■ **Problem description**: According to the reading text on setting and comparing model data, which helper function constructs suitable data?

■ **Reading text**:
######

Set "data" into the model for use with the ⁠$compare_data()⁠ method. This is not supported by all models, depending on if they define a data_type type. See dust_data() for a helper function to construct suitable data and a description of the required format. You will probably want to use that here, and definitely if using multiple parameter sets.

Usage
dust_generator$set_data(data, shared = FALSE)
Arguments
data

A list of data to set.

shared

Logical, indicating if the data should be shared across all parameter sets, if your model is initialised to use more than one parameter set (pars_multi = TRUE).


Method compare_data()

Compare the current model state against the data as set by set_data. If there is no data set, or no data corresponding to the current time then NULL is returned. Otherwise a numeric vector the same length as the number of particles is returned. If model's underlying compare_data function is stochastic, then each call to this function may be result in a different answer.

######

■ **Stored data**:
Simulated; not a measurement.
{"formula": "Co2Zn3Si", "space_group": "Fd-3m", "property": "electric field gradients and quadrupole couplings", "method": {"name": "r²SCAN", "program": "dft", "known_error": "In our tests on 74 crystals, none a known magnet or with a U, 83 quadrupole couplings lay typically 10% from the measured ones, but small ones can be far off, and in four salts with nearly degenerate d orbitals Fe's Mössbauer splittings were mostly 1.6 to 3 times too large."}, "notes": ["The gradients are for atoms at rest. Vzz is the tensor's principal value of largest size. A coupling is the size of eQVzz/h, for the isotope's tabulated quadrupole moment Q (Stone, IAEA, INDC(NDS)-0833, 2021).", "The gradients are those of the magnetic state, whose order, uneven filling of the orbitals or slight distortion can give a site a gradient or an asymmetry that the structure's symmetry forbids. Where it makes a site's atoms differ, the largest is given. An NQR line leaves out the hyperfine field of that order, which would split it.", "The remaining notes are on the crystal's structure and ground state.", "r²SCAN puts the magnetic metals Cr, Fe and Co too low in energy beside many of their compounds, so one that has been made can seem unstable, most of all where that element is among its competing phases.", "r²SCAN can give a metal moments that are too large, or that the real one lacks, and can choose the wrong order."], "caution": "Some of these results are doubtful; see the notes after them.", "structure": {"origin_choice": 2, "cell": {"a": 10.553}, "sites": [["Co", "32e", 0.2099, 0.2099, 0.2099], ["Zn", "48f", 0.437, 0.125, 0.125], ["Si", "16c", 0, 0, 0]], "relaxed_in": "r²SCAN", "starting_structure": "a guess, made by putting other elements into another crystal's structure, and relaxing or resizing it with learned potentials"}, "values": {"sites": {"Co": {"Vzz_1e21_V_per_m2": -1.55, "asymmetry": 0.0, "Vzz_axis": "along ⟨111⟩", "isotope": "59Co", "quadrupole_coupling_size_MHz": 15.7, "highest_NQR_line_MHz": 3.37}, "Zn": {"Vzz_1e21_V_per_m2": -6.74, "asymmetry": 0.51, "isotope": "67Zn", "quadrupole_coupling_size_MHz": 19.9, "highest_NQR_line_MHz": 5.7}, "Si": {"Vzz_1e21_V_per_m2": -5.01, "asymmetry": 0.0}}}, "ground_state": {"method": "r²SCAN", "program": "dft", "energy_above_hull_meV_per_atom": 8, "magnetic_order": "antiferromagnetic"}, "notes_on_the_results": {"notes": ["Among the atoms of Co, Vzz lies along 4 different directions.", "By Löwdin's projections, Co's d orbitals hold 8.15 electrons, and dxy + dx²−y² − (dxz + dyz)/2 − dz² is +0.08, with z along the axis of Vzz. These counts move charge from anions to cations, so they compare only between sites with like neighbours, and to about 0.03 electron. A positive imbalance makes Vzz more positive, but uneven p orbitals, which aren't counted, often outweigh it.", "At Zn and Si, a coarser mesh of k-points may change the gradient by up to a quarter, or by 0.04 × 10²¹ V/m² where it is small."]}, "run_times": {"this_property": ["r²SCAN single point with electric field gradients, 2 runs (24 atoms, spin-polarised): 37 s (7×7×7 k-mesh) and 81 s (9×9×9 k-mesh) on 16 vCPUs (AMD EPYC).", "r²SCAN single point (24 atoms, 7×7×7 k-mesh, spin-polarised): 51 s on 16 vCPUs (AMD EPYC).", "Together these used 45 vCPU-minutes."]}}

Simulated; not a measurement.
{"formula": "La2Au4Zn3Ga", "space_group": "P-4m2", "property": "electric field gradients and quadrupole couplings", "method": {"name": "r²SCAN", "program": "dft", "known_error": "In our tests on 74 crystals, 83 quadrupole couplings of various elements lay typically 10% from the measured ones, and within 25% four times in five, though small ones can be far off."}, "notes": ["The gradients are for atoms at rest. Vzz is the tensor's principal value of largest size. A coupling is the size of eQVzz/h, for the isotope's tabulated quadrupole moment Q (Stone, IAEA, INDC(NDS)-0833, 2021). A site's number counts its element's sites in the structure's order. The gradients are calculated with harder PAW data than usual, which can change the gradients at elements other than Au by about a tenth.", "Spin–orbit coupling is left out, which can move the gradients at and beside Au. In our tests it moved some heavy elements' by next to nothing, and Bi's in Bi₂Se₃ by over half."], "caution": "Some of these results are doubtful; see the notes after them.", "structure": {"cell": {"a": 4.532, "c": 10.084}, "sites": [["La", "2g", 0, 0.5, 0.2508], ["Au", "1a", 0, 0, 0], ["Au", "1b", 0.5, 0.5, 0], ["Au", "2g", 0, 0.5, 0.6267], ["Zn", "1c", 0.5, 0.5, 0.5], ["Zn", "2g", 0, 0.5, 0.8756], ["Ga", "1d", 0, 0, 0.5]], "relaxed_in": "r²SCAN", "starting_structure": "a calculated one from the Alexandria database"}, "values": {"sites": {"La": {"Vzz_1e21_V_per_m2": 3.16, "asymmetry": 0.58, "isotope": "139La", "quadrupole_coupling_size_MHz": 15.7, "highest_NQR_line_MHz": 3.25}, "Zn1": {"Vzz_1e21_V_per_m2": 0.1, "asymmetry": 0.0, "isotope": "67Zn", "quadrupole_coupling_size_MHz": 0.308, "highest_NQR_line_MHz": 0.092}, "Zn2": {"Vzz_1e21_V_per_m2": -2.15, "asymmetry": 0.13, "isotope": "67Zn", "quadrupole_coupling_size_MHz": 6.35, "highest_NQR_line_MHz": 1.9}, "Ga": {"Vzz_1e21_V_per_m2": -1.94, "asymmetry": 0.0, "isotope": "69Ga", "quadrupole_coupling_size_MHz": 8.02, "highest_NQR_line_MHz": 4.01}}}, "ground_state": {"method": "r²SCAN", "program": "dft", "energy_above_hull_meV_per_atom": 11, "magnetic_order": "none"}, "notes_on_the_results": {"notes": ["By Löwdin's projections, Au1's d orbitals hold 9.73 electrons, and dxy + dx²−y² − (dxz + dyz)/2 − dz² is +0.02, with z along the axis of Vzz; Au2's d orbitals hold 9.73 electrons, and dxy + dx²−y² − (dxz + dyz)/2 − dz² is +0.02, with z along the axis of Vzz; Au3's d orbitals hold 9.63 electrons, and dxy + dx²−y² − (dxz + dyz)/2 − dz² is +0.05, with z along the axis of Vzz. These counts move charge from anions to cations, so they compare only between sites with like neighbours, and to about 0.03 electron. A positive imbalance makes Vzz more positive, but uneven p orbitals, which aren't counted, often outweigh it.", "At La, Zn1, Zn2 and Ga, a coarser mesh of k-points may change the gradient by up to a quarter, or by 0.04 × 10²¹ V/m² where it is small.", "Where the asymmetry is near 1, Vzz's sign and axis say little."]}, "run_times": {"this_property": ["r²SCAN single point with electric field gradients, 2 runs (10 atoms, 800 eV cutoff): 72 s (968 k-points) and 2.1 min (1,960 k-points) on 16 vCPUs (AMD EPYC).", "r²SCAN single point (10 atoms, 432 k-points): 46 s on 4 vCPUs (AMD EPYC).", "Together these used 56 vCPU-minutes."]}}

######

■ **Result of the task**: dust_data()